Ministerial musical chairs2 min read . Updated: 12 Jul 2011, 08:17 PM IST
Ministerial musical chairs
Ministerial musical chairs
It is an old game in New Delhi to guess the “meaning" of every reshuffle in the Union council of ministers. The one effected on Tuesday did shuffle the pack a bit. But did it really effect a change that would dispel the notion that government is adrift? Not really.
Among a host of problems confronting the second United Progressive Alliance (UPA II) government, two merit close attention—for they have a bearing on what can be achieved with ministerial reshuffles and what can’t. For one, this government believes only in incremental change and not in bold steps— domestically or foreign policywise. Then, for all practical purposes gate keeping of policy ideas and agenda setting are not done within the government. That domain has shifted elsewhere.
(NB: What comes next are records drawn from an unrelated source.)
Relaxed structures: FeCoNi

Films of FeCoNi with (11-20) faces were cut to different thicknesses. Each has the bulk's composition, and bare surfaces. The in-plane lattice was held at the bulk's, and all atoms relaxed.

FeCoNi (P3m1), spin-polarized, relaxed in PBE (VASP):
{"group": "P3m1", "cell": {"a": 4.001, "c": 2.438}, "sites": [["Co", "1c", "2/3", "1/3", 0.2836], ["Fe", "1a", 0, 0, 0.0234], ["Ni", "1b", "1/3", "2/3", 0.693]]}

The (11-20) surface of FeCoNi (P3m1), 4.0 Å film, spin-polarized, relaxed in PBE (VASP):
6
Lattice="2.4375 0 0 0 6.9294 0 0 0 15.0004" pbc="T T F"
Fe 2.05 3.376 6.428
Co 2.015 5.874 6.465
Ni 0.81 1.144 6.758
Ni 0.81 4.609 8.243
Co 2.015 2.409 8.535
Fe 2.05 6.841 8.572

The (11-20) surface of FeCoNi (P3m1), 6.0 Å film, spin-polarized, relaxed in PBE (VASP):
9
Lattice="2.4375 0 0 0 6.9294 0 0 0 17.0008" pbc="T T F"
Fe 0.171 3.455 6.509
Co 1.799 5.747 6.475
Ni 0.707 1.061 6.64
Fe 1.976 0.007 8.5
Co 1.765 2.445 8.5
Ni 0.656 4.741 8.5
Ni 0.707 1.061 10.361
Fe 0.171 3.455 10.492
Co 1.799 5.747 10.526

The (11-20) surface of FeCoNi (P3m1), 8.0 Å film, spin-polarized, relaxed in PBE (VASP):
12
Lattice="2.4375 0 0 0 6.9294 0 0 0 19.0013" pbc="T T F"
Fe 2.002 3.441 6.487
Ni 0.705 1.231 6.554
Co 1.826 5.91 6.573
Ni 0.725 4.53 8.353
Fe 0.245 6.904 8.54
Co 1.81 2.237 8.565
Co 1.81 5.702 10.437
Fe 0.245 3.439 10.461
Ni 0.725 1.065 10.649
Co 1.826 2.445 12.428
Ni 0.705 4.696 12.447
Fe 2.002 6.906 12.514

The (11-20) surface of FeCoNi (P3m1), 10.0 Å film, spin-polarized, relaxed in PBE (VASP):
15
Lattice="2.4375 0 0 0 6.9294 0 0 0 21.0017" pbc="T T F"
Fe 2.185 3.435 6.502
Co 1.817 5.861 6.468
Ni 0.76 1.173 6.671
Ni 0.731 4.654 8.369
Fe 2.174 6.904 8.531
Co 1.83 2.367 8.583
Ni 0.763 1.038 10.501
Fe 0.385 3.447 10.501
Co 1.797 5.629 10.501
Co 1.83 2.367 12.419
Fe 2.174 6.904 12.471
Ni 0.731 4.654 12.633
Ni 0.76 1.173 14.331
Fe 2.185 3.435 14.499
Co 1.817 5.861 14.533

Relaxed structures: Zr4Ir2Co

Hydrostatic pressure was applied to Zr4Ir2Co. The atoms and the lattice relaxed at each pressure.

Zr4Ir2Co (R-3m), at 4 GPa, spin-polarized, relaxed in r2SCAN (VASP):
{"group": "R-3m", "cell": {"a": 4.553, "c": 22.113}, "sites": [["Co", "3a", 0, 0, 0], ["Ir", "6c", 0, 0, 0.2514], ["Zr", "6c", 0, 0, 0.1265], ["Zr", "6c", 0, 0, 0.3773]]}

Zr4Ir2Co (R-3m), at 4 GPa, spin-polarized, relaxed in PBEsol (Quantum ESPRESSO):
{"group": "R-3m", "cell": {"a": 4.498, "c": 21.897}, "sites": [["Co", "3a", 0, 0, 0], ["Ir", "6c", 0, 0, 0.2518], ["Zr", "6c", 0, 0, 0.1264], ["Zr", "6c", 0, 0, 0.3771]]}

Zr4Ir2Co (R-3m), at 8 GPa, spin-polarized, relaxed in r2SCAN (VASP):
{"group": "R-3m", "cell": {"a": 4.521, "c": 21.935}, "sites": [["Co", "3a", 0, 0, 0], ["Ir", "6c", 0, 0, 0.2515], ["Zr", "6c", 0, 0, 0.1267], ["Zr", "6c", 0, 0, 0.3775]]}

Zr4Ir2Co (R-3m), at 8 GPa, spin-polarized, relaxed in PBEsol (Quantum ESPRESSO):
{"group": "R-3m", "cell": {"a": 4.467, "c": 21.727}, "sites": [["Co", "3a", 0, 0, 0], ["Ir", "6c", 0, 0, 0.252], ["Zr", "6c", 0, 0, 0.1267], ["Zr", "6c", 0, 0, 0.3774]]}

Zr4Ir2Co (R-3m), at 16 GPa, spin-polarized, relaxed in r2SCAN (VASP):
{"group": "R-3m", "cell": {"a": 4.464, "c": 21.623}, "sites": [["Co", "3a", 0, 0, 0], ["Ir", "6c", 0, 0, 0.2517], ["Zr", "6c", 0, 0, 0.127], ["Zr", "6c", 0, 0, 0.3779]]}

Zr4Ir2Co (R-3m), at 16 GPa, spin-polarized, relaxed in PBEsol (Quantum ESPRESSO):
{"group": "R-3m", "cell": {"a": 4.412, "c": 21.423}, "sites": [["Co", "3a", 0, 0, 0], ["Ir", "6c", 0, 0, 0.2524], ["Zr", "6c", 0, 0, 0.1272], ["Zr", "6c", 0, 0, 0.378]]}

Relaxed structures: HfRu

Films of HfRu with (110) faces were cut to different thicknesses. Each has the bulk's composition, and bare surfaces. The in-plane lattice was held at the bulk's, and all atoms relaxed.

The (110) surface of HfRu (Pm-3m), 6.9 Å film, relaxed in PBE (VASP):
6
Lattice="3.2414 0 0 0 4.584 0 0 0 17.584" pbc="T T F"
Hf 0 2.292 6.511
Ru 1.621 0 6.629
Hf 0 0 8.792
Ru 1.621 2.292 8.792
Ru 1.621 0 10.955
Hf 0 2.292 11.073

The (110) surface of HfRu (Pm-3m), 9.2 Å film, relaxed in PBE (VASP):
8
Lattice="3.2414 0 0 0 4.584 0 0 0 19.8759" pbc="T T F"
Hf 0 2.292 6.51
Ru 1.621 0 6.648
Hf 0 0 8.771
Ru 1.621 2.292 8.786
Ru 1.621 0 11.09
Hf 0 2.292 11.105
Ru 1.621 2.292 13.228
Hf 0 0 13.365

The (110) surface of HfRu (Pm-3m), 11.5 Å film, relaxed in PBE (VASP):
10
Lattice="3.2414 0 0 0 4.584 0 0 0 22.1679" pbc="T T F"
Hf 0 2.292 6.493
Ru 1.621 0 6.656
Hf 0 0 8.772
Ru 1.621 2.292 8.796
Ru 1.621 0 11.084
Hf 0 2.292 11.084
Hf 0 0 13.396
Ru 1.621 2.292 13.372
Ru 1.621 0 15.512
Hf 0 2.292 15.675

The (110) surface of HfRu (Pm-3m), 13.8 Å film, relaxed in PBE (VASP):
12
Lattice="3.2414 0 0 0 4.584 0 0 0 24.4599" pbc="T T F"
Hf 0 2.292 6.488
Ru 1.621 0 6.663
Hf 0 0 8.767
Ru 1.621 2.292 8.797
Ru 1.621 0 11.1
Hf 0 2.292 11.08
Hf 0 0 13.38
Ru 1.621 2.292 13.36
Ru 1.621 0 15.663
Hf 0 2.292 15.693
Ru 1.621 2.292 17.797
Hf 0 0 17.972
Relaxed structures: Si3Ge

In Si3Ge, one Ge atom in 8 was replaced by C or P. All runs used one cell of 32 atoms, in which the atoms and the lattice relaxed.

C substituting for Ge in Si3Ge (Imm2), 1 in 8, relaxed in r2SCAN (VASP):
32
Lattice="3.8168 -6.6091 0.0031 3.8168 6.6091 -0.0031 3.8168 -0.0059 12.5954" pbc="T T T"
Si 1.908 -1.116 0.293
Ge 3.81 -4.391 0.414
Si 5.725 -1.108 0.429
Ge 3.823 2.218 0.41
Ge 1.908 -1.116 2.675
Si 3.824 -4.398 2.837
Ge 5.725 -1.127 2.834
Si 3.809 2.211 2.834
Si 3.766 -2.204 3.648
Si 1.908 1.066 3.615
Si 5.725 1.121 3.58
Si 3.868 4.405 3.645
Si 5.725 1.121 5.917
Si 5.725 -5.754 5.999
Si 3.573 -2.089 6.014
Si 7.877 -2.089 6.014
Ge 5.725 -1.111 6.7
Si 3.818 2.204 6.667
Si 7.632 2.204 6.667
C 5.725 5.509 6.687
Si 9.542 -1.104 8.702
Ge 7.63 -4.416 9.045
Ge 7.637 2.193 9.042
Si 5.725 -1.1 9.08
Si 7.687 -2.158 9.758
Si 9.542 1.01 9.785
Si 7.58 4.451 9.755
Si 5.725 1.084 9.867
Si 7.672 -2.175 12.129
Si 7.595 4.434 12.126
Si 9.542 1.044 12.165
Si 5.725 1.087 12.196

C substituting for Ge in Si3Ge (Imm2), 1 in 8, relaxed in PBE (GPAW):
32
Lattice="3.8526 -6.6685 0.0024 3.8526 6.6685 -0.0024 3.8526 -0.0046 12.6883" pbc="T T T"
Si 1.926 -1.128 0.28
Ge 3.844 -4.429 0.419
Si 5.779 -1.119 0.43
Ge 3.861 2.239 0.416
Ge 1.926 -1.125 2.689
Si 3.861 -4.436 2.87
Ge 5.779 -1.139 2.863
Si 3.844 2.233 2.867
Si 1.926 1.079 3.65
Si 5.779 1.137 3.61
Si 3.797 -2.227 3.686
Si 3.908 4.442 3.683
Si 5.779 -5.813 6.047
Si 5.779 1.138 5.961
Si 3.598 -2.107 6.065
Si 7.96 -2.107 6.065
Ge 5.779 -1.121 6.748
Si 3.849 2.224 6.703
Si 7.708 2.224 6.703
C 5.779 5.556 6.736
Si 9.631 -1.114 8.759
Ge 7.7 -4.455 9.106
Ge 7.71 2.214 9.104
Si 5.779 -1.108 9.153
Si 7.762 -2.17 9.826
Si 7.648 4.499 9.823
Si 9.631 1.011 9.855
Si 5.779 1.092 9.941
Si 7.747 -2.187 12.211
Si 9.631 1.048 12.249
Si 7.663 4.481 12.209
Si 5.779 1.096 12.285

P substituting for Ge in Si3Ge (Imm2), 1 in 8, relaxed in r2SCAN (VASP):
32
Lattice="3.8537 -6.7164 0.0034 3.8537 6.7164 -0.0034 3.8537 -0.0065 12.686" pbc="T T T"
Ge 3.849 -4.472 0.4
Si 1.927 -1.12 0.353
Si 5.781 -1.12 0.386
Ge 3.858 2.244 0.396
Si 3.851 -4.477 2.819
Ge 1.927 -1.118 2.765
Ge 5.781 -1.129 2.801
Si 3.856 2.24 2.816
Si 3.837 -2.268 3.602
Si 1.927 1.134 3.59
Si 5.781 1.138 3.577
Si 3.871 4.448 3.598
Si 5.781 1.14 5.926
Si 5.781 -5.578 5.96
Si 3.828 -2.273 5.959
Si 7.734 -2.273 5.959
Si 3.872 2.228 6.727
Si 7.689 2.228 6.727
P 5.781 5.601 6.721
Ge 5.781 -1.105 6.753
Ge 7.713 -4.481 9.122
Si 5.781 -1.108 9.148
Si 9.634 -1.121 9.073
Ge 7.702 2.235 9.119
Si 7.71 -2.214 9.89
Si 5.781 1.091 9.939
Si 9.634 1.081 9.892
Si 7.704 4.502 9.886
Si 7.719 -2.216 12.264
Si 5.781 1.088 12.287
Si 9.634 1.071 12.262
Si 7.696 4.5 12.261

P substituting for Ge in Si3Ge (Imm2), 1 in 8, relaxed in PBE (GPAW):
32
Lattice="3.8916 -6.7793 0.0039 3.8916 6.7793 -0.0039 3.8916 -0.0074 12.7854" pbc="T T T"
Si 1.946 -1.132 0.344
Ge 3.886 -4.514 0.402
Si 5.837 -1.132 0.388
Ge 3.897 2.266 0.398
Si 3.889 -4.517 2.849
Ge 1.946 -1.13 2.782
Ge 5.837 -1.14 2.831
Si 3.894 2.262 2.845
Si 3.871 -2.295 3.635
Si 1.946 1.15 3.617
Si 5.837 1.158 3.605
Si 3.912 4.485 3.631
Si 5.837 -5.63 6.006
Si 3.859 -2.297 6.008
Si 7.816 -2.297 6.008
Si 5.837 1.158 5.968
Ge 5.837 -1.114 6.802
Si 3.912 2.248 6.772
Si 7.763 2.248 6.772
P 5.837 5.65 6.774
Si 9.729 -1.133 9.148
Ge 7.789 -4.525 9.195
Si 5.837 -1.118 9.227
Ge 7.777 2.254 9.191
Si 7.785 -2.229 9.967
Si 5.837 1.095 10.02
Si 9.729 1.082 9.971
Si 7.781 4.55 9.963
Si 7.797 -2.231 12.357
Si 5.837 1.092 12.382
Si 9.729 1.071 12.356
Si 7.77 4.548 12.353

Seen against this backdrop, it matters little who comes in or goes out of the council of ministers. The only thing that matters is adjustment at the margin, designed for that most base of reasons: survival instinct. Take Tuesday’s reshuffle. The first thing, for the sake of administrative efficiency, would have required the total booting out of the Trinamool Congress (TMC) from the railway ministry. Far from doing that, the Prime Minister has handed the ministry right back to the TMC. It is as if ministries have become the preserve of regional parties and no one else can touch them even if they are run aground.
Some ministers have been eased out, for reasons of “underperformance". That is hardly a good reason—for that description fits almost any ministry. From serious concerns such as attacks by pirates on Indian shipping to the most trivial issues (the threat of resignation by a senior law officer of the Union being a good example), the government is hardly able to take any decisions. How does a ministerial reshuffle make any difference?
Consider the areas where no changes have been made and India’s relations with the world come to one’s mind instantly. An assertive foreign policy—not necessarily a militant one—that matches India’s aspirations and abilities requires a younger foreign minister and certainly a more active one. There is no sign of that. To take a different cue, the home ministry is another example of what has been left untouched. The Union home minister is, by all accounts, a good performer. But such is the extent of torpor that some of his ideas get mired in political expediency. The fate of the national intelligence grid being a good example of this.
The problems of the UPA II government lie in an area beyond ministerial changes, whatever be the scale of the latter.